> **WHAT YOU ARE ASKED TO DO**
According to the text about Angie Monroe below, which branch of the military did Chad join after high school?

> **SELECTED EXTRACT**
Start of Block

Angie Monroe Women Change-Agents Making a Positive Impact in the World.
Description
Angie Leigh Monroe is an International Speaker, Strategist and Consultant whose expertise guides people to identify and obliterate obstacles. Her innovate approach will ALIGN you with strategic partnerships, ACTIVATE your purpose and CALIBRATE your potential to encounter even more opportunities.
She a has founded:
Angie Leigh Monroe, Inc which is the parent company for her consulting and speaking business as well as her legacy projects. https://angieleighmonroe.com
D.I.V.A.S. Impact - Which Empowers and Equips a global community of women change-agents making a positive impact in the world we live in.
https://DIVASimpact.com
Veteran DIVAS – Which Empowers and Equips veteran women as they tackle the next big thing in their life.
Angie is a native Texan, Navy veteran and Executive Director with the John Maxwell Team. This year she celebrates 27 years of marriage to her husband Michael who she met while in the Navy, they have 3 children and 2 grandchildren as well as several other bonus kids who call them family!
Episode 199
Donnie Boivin: So I got a buddy Chad King that told me I need to talk to Angie, so we’re finally getting her on the show. I harassed her a little bit and she agreed to come on. Looking forward to this so Chad I owe you one I’ll probably buy you a beer next time I see you. I’m Donnie Boivin and this is Success Champion - Angie Monroe; welcome to the show dear please, please tell us your story.
Angie Monroe: Well thank you for having me, I absolutely love Chad and his wife Shelly. I grew up with them so we knew each other prior to the military. And then he went to the marines and I went to the navy after high school. I think we both were just trying to find our ways. We both had things we were great at in our younger youth, but we still just wanted something that's a little bit more.

End of Block

> **RECORDED INFORMATION**
Start of Block

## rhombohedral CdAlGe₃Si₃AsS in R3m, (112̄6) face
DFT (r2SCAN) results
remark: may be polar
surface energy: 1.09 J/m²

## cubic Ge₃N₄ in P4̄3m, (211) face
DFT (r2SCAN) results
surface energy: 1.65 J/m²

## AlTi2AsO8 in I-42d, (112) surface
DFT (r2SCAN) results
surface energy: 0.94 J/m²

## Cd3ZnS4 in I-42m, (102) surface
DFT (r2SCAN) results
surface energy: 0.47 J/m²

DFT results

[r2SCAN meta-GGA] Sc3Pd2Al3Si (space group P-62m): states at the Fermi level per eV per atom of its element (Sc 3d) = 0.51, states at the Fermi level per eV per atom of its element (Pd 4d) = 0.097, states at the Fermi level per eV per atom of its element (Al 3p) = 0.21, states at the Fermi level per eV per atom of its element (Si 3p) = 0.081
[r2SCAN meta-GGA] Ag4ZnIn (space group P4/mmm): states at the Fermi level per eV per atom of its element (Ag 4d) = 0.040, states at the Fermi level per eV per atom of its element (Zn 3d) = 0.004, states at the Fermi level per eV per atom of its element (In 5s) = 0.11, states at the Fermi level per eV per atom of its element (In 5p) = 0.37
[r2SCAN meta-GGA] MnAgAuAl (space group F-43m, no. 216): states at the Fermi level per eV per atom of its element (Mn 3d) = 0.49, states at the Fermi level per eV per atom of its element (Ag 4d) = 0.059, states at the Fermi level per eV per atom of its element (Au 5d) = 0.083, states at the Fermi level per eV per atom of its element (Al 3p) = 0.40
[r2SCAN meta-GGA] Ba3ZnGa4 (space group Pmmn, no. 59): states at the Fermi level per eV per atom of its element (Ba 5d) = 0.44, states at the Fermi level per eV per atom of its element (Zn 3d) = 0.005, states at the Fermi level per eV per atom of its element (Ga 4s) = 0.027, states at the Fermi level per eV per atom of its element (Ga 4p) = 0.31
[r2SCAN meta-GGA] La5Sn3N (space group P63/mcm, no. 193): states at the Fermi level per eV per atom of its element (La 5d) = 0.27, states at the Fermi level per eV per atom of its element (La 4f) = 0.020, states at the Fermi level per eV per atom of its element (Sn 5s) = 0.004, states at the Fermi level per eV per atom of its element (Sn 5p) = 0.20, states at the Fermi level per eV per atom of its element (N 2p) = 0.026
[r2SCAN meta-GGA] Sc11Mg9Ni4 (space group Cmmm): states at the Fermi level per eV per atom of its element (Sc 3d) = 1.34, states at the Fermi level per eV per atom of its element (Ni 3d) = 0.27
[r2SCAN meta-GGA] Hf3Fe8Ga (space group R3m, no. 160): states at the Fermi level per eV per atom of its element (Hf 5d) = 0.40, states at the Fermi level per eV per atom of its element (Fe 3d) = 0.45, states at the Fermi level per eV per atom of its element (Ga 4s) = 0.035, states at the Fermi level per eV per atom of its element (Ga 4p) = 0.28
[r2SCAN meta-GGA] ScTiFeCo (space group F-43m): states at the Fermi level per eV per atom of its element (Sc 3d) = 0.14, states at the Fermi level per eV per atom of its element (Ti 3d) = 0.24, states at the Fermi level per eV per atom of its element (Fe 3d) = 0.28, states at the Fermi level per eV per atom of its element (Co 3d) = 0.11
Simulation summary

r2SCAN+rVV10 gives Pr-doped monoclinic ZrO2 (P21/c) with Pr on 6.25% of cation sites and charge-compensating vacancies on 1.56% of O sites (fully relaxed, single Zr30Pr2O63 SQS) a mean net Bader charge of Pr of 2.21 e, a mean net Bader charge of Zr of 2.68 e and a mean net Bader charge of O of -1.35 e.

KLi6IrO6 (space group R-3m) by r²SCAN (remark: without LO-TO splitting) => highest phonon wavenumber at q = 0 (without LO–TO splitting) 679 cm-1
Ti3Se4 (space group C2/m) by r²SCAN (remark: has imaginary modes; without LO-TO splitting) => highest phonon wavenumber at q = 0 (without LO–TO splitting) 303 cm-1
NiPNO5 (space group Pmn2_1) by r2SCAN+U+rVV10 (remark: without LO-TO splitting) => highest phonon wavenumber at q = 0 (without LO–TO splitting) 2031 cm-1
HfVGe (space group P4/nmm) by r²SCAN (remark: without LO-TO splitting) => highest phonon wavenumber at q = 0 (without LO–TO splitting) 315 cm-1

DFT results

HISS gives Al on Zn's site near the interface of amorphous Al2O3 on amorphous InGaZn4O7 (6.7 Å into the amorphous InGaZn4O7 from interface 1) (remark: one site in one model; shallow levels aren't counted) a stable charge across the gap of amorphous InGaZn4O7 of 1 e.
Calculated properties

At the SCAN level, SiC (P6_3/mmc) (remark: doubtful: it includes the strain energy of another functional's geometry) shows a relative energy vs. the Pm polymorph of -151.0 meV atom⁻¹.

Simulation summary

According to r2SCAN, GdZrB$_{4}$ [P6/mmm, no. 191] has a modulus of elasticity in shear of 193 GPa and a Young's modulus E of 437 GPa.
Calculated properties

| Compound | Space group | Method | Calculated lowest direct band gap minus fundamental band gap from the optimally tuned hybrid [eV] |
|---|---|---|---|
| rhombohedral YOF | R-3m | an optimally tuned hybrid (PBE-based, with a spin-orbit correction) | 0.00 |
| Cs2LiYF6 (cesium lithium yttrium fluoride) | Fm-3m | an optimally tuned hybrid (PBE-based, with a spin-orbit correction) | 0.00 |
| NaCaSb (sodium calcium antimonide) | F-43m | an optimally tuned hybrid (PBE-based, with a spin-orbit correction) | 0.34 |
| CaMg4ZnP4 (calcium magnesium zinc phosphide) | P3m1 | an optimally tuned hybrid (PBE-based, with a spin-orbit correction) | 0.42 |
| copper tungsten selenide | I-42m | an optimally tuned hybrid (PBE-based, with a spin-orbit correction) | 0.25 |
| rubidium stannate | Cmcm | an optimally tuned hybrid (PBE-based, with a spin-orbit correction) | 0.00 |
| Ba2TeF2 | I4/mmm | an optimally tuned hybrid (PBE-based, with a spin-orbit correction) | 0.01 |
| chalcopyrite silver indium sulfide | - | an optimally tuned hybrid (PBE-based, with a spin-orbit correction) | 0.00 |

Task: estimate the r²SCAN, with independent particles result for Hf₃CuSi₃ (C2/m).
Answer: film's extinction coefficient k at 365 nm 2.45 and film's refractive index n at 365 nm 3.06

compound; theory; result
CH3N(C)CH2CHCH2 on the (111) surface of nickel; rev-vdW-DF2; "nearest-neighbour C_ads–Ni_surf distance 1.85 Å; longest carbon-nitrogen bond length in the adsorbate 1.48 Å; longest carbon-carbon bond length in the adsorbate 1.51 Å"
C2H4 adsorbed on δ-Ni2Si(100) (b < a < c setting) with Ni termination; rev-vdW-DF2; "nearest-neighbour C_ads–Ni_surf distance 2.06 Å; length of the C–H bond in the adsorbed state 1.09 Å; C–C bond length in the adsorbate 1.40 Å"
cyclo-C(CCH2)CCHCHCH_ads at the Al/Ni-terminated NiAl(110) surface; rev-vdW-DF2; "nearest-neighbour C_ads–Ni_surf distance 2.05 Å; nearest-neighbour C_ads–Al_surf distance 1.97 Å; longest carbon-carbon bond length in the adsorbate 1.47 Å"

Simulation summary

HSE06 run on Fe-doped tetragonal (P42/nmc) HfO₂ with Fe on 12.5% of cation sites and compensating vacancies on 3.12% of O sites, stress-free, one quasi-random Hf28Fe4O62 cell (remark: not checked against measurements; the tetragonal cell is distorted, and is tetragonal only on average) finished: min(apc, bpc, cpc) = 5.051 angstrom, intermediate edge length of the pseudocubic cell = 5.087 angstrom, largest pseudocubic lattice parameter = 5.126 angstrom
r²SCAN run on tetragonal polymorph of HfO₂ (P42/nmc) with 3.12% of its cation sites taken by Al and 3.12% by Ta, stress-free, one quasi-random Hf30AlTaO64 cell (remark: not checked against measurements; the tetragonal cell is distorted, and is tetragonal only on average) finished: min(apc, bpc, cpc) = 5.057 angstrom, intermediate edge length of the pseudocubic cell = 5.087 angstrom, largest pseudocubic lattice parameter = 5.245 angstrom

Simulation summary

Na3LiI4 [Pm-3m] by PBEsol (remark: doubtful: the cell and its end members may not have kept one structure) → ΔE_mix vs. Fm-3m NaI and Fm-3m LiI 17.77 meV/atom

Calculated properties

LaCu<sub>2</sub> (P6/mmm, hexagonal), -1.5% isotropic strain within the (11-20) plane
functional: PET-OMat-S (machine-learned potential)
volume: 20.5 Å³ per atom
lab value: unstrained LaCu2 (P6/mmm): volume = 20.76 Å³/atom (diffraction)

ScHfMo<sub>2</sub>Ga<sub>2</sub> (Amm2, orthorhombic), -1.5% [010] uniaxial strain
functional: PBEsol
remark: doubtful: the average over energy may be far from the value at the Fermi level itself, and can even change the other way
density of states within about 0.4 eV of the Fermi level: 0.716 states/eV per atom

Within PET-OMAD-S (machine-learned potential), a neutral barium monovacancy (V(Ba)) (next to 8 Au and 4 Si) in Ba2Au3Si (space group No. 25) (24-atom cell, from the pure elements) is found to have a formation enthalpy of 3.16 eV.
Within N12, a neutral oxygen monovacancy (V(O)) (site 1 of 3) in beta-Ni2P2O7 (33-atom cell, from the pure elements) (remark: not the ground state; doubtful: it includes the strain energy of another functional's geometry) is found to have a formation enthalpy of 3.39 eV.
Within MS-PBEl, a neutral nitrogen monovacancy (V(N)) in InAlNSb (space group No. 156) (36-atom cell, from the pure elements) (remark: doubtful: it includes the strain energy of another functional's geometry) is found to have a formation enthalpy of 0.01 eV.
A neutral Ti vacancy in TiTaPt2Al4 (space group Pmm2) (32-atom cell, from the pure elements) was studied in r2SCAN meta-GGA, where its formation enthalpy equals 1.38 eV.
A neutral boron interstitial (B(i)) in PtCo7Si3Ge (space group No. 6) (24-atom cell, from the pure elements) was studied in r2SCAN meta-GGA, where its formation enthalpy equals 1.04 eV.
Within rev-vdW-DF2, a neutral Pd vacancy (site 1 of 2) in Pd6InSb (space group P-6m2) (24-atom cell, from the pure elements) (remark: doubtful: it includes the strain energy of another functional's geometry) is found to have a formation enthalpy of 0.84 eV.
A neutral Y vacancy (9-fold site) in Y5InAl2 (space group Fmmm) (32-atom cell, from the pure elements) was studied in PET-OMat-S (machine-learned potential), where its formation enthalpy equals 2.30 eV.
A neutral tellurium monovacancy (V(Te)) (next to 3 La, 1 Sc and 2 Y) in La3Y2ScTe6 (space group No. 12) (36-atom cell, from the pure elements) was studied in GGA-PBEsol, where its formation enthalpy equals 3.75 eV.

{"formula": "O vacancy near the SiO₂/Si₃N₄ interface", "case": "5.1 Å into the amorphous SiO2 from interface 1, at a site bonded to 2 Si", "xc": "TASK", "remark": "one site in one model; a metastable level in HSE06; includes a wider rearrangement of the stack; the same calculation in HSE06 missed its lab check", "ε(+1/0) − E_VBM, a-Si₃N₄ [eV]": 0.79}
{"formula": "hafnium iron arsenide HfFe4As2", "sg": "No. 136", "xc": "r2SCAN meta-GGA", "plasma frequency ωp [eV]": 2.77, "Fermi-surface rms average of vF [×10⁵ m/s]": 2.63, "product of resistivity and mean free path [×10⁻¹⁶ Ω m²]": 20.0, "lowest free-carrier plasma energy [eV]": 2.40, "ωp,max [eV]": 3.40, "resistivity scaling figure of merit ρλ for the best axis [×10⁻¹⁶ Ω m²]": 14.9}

End of Block

> **ANSWER SECTION**
The marines.